Parameter	KB-S1	KB-S2	KB-S3	KB-S4
KB Size	210,875	500,000	1,300,000	2,112,000
# Rules	50,875	150,000	400,000	612,000
# Facts	100,000	225,000	600,000	1,000,000
# Predicates	25,000	75,000	200,000	300,000
# Entities/Concepts	35,000	50,000	100,000	200,000
% Mult-Ant Rules	67	67	67	67
% Mult-Inst Rules	25	25	25	25
# Domains	135	250	410	500
% Inter-domain Rules	2	2	2	2
Type structure depth	8	8	10	10

Table 1: The size and structure of four synthetic KBs used in the experiments performed with the pilot reasoning system. "% Multi-Ant rules" refers to the percentage of rules with multiple antecedents. "% Multi-Inst rules" refers to the percentage of rules in which a predicate occurs in both the antecedent and the consequent. Such rules lead to multiple instantiations of a predicate. "% inter-domain rules" refers to the percentage of rules that connect predicates to other predicates outside their domain.

Performance results

The pilot reasoning system was tested on a Sun Fire V60x 2.8GHz Intel Xeon processor with 3GB of memory running Linux. The pilot system ran on a single processor and did not make use of the dual processor configuration of the Sun Fire V60x. Four hundred to five hundred queries were generated for each of the four KBs and executed to obtain data about response time and memory usage for different depths of inference. Figure 1 displays the average response time of the pilot system to queries (involving at least 3 variables) as a function of the depth of inference (d). The pilot system propagated 100 distinct markers (m=100) and supported up to 25 multiple instantiations per predicate (k=25). These parameter values were found to be sufficient for processing queries up to an inferential depth of 16 (the maximum depth tested).

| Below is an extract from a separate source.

First-principles data

LDA predicts that scandium monosilicide (Pnma) has an average volume per atom of 17.1 A^3/atom. BEEF-vdW gives LaPdZn2Al (Imm2) an average volume per atom of 20.4 A^3/atom. HSE06 predicts that BaLaCuO4 (I4mm) (remark: doubtful: it relaxed to a cell whose proportions differ from the given one's by over 8%) has an average volume per atom of 14.1 A^3/atom. OFR2 predicts that AlGaTe2 (P4/mmm) has an average volume per atom of 24.3 A^3/atom. PET-OMAD-S+D3(BJ) (machine-learned potential) gives GeSiO4 (Cmmm) an average volume per atom of 8.5 A^3/atom. PBEsol gives Cd3ZnS3Te (P3m1) (+1.5% (0001) biaxial strain) an average volume per atom of 25.9 A^3/atom. PBEsol gives SrBe2As2 (I4/mmm) an average volume per atom of 18.0 A^3/atom. WC predicts that Sc2PdSi2 (P4/mbm) has an average volume per atom of 16.6 A^3/atom. vdW-DF2 gives Ga2TeSe (P-6m2) (+2.4% strain applied along the [11-20] axis) an average volume per atom of 31.8 A^3/atom. PET-OMat-S (machine-learned potential) gives HfAg2 (P4/nmm) an average volume per atom of 19.4 A^3/atom. PBEsol predicts that Ca2La4Sn2CN (I4/mmm) has an average volume per atom of 25.6 A^3/atom. r2SCAN predicts that Ga3P2As (P-4m2) has an average volume per atom of 21.0 A^3/atom. LDA gives ScZrRhCu (F-43m) an average volume per atom of 16.3 A^3/atom. SevenNet-0+D3(BJ) (machine-learned potential) gives K2Mg2Si2O7 (P-31m) (P = 3 GPa) an average volume per atom of 11.1 A^3/atom. PET-OMat-S (machine-learned potential) predicts that YNiSi (P4/nmm) has an average volume per atom of 17.7 A^3/atom. r2SCAN gives Mo4Ni3 (P6/mmm) an average volume per atom of 13.3 A^3/atom. PBEsol predicts that CoNiZn2 (P4/mmm) has an average volume per atom of 11.5 A^3/atom. PBEsol predicts that Ta2ZrN3 (P6_3/mmc) has an average volume per atom of 11.1 A^3/atom. PET-OMat-S (machine-learned potential) gives MgCu2GeSe4 (I-42m) (-3% strain applied along the [001] axis) an average volume per atom of 23.1 A^3/atom. PBEsol predicts that NbPdGe (I4mm) has an average volume per atom of 15.5 A^3/atom. PBEsol predicts that W2Ru6AlGa3 (I4mm) has an average volume per atom of 13.7 A^3/atom. HSE06 gives LaRh2Si2P (I4/mmm) an average volume per atom of 19.0 A^3/atom. MS1 gives Zr2TaB6 (P6/mmm) an average volume per atom of 9.8 A^3/atom. EAM (force field) predicts that TaNi (P4/nmm) has an average volume per atom of 14.2 A^3/atom. In the lab, unstrained WS2 (P63/mmc) shows a volume of 17.68 Å³/atom (diffraction). PET-OMAD-S+D3(BJ) (machine-learned potential) gives 2H-WS2 (P63/mmc) (+2% uniaxial strain along [11-20]) an average volume per atom of 16.7 A^3/atom. Experimentally, unstrained AgAlO2 (P63/mmc) has a volume of 11.09 Å³/atom (diffraction). GAM predicts that AgAlO2 (P63/mmc) (-0.75% biaxial strain in the (11-20) plane) has an average volume per atom of 11.6 A^3/atom. As measured, La2O3 (Ia-3) has a volume of 18.62 Å³/atom (diffraction). r2SCAN gives lanthana (R-3) an average volume per atom of 18.9 A^3/atom. r2SCAN gives LuNi4Au (F-43m) an average volume per atom of 13.4 A^3/atom. LDA gives PtTa2S3Se3 (P3m1) an average volume per atom of 19.4 A^3/atom. HSEsol predicts that Pt3Cd2Cu (P-3m1) has an average volume per atom of 15.5 A^3/atom. PET-OMat-S (machine-learned potential) gives Al2InSe2S2 (Cm) an average volume per atom of 21.1 A^3/atom. HSE06 gives V2In (I4/mmm) (-1.5% uniaxial strain along [001]) an average volume per atom of 15.6 A^3/atom.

As seen in the graph, the system can draw threaded first-order inferences extremely rapidly with respect to KBs containing more than two million items.

Fig. 1: The average response time of the pilot reasoning system for different depths of inference (d) for four KBs characterized in Table 1. To reduce clutter, standard deviations are not plotted. The standard deviations of response times for KB-S3 are 0.002, 0.014, 0.084, 0.244, and 0.516 seconds, respectively, for depths 2, 4, 6, 8, and 10. The standard deviations of other KBs are analogous.

SHRUTI-CM5

In the past, we leveraged the results of our work on neurally motivated models of reflexive reasoning to implement a high-performance knowledge-based system on the CM-5, a commercial hardware platform. The system, SHRUTI-CM5, was developed by D.R. Mani as part of his doctoral dissertation.

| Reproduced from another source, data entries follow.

First-principles data

1. Nb2NiRuSn2 (#122): HSE06 with spin–orbit coupling σ_a/τ (undoped, 300 K) 2.4e-05 ×10¹⁸ per Ω m s, σ_a/τ (undoped, 600 K) 0.021 ×10¹⁸ per Ω m s, σ_a/τ (undoped, 900 K) 0.31 ×10¹⁸ per Ω m s, c-axis electrical conductivity per relaxation time σ/τ of the undoped material at 300 K 1.3e-05 ×10¹⁸ per Ω m s, c-axis electrical conductivity per relaxation time σ/τ of the undoped material at 600 K 0.011 ×10¹⁸ per Ω m s, c-axis electrical conductivity per relaxation time σ/τ of the undoped material at 900 K 0.14 ×10¹⁸ per Ω m s
2. BaAl2P2 (#14): r2SCAN with spin–orbit coupling (remark: The undoped crystal's own electrons and holes change the coefficient by 10 μV/K or more up to 10¹⁸ per cm³ at 900 K, and the second set's often at heavier doping and lower temperature too. Those values hang on the gap, and on giving electrons and holes the same relaxation time. r2SCAN usually makes a gap too narrow. HSE06 gives these bands a gap of 1.56 eV) undoped conductivity σ divided by scattering time τ at 600 K 4.4e-05 ×10¹⁸ per Ω m s, undoped conductivity σ divided by scattering time τ at 900 K 0.0047 ×10¹⁸ per Ω m s
3. LaMgAuP2 (#156): HSE06 with spin–orbit coupling undoped conductivity σ divided by scattering time τ at 600 K 0.0030 ×10¹⁸ per Ω m s, undoped conductivity σ divided by scattering time τ at 900 K 0.077 ×10¹⁸ per Ω m s
4. YVO2(SeO3)2 (Aem2): r2SCAN with spin–orbit coupling σ_a/τ (undoped, 900 K) 7.3e-06 ×10¹⁸ per Ω m s, undoped electrical conductivity over relaxation time along the b axis at 900 K 0.0026 ×10¹⁸ per Ω m s, c-axis electrical conductivity per relaxation time σ/τ of the undoped material at 900 K 0.0015 ×10¹⁸ per Ω m s
5. SrCaMgP2 (#36): r2SCAN with spin–orbit coupling undoped conductivity σ divided by scattering time τ at 900 K 0.00073 ×10¹⁸ per Ω m s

SHRUTI-CM5 has been tested on a number of artificially generated knowledge bases. These knowledge bases were constructed automatically from a specification of their gross structure in terms of parameters such as the number of rules, facts, types and objects; the subdivision of the knowledge base into domains; the ratio of inter- and intra-domain rules; and the depth of the type hierarchy.

Even with knowledge bases containing over 500,000 rules and facts we have been able to obtain responses to a range of queries requiring derivations of depth eight in under a second.

We have also encoded WordNet and obtained response times ranging from a few to a few hundred milliseconds for typical WordNet queries. More importantly, the CM-5 implementation provides significant speedup compared to the serial Wordnet system. In our experiments, we obtained speedups as high as 457 for queries such as ``What are the sub-types (hyponyms) of Birds'' which activated a large number of entities.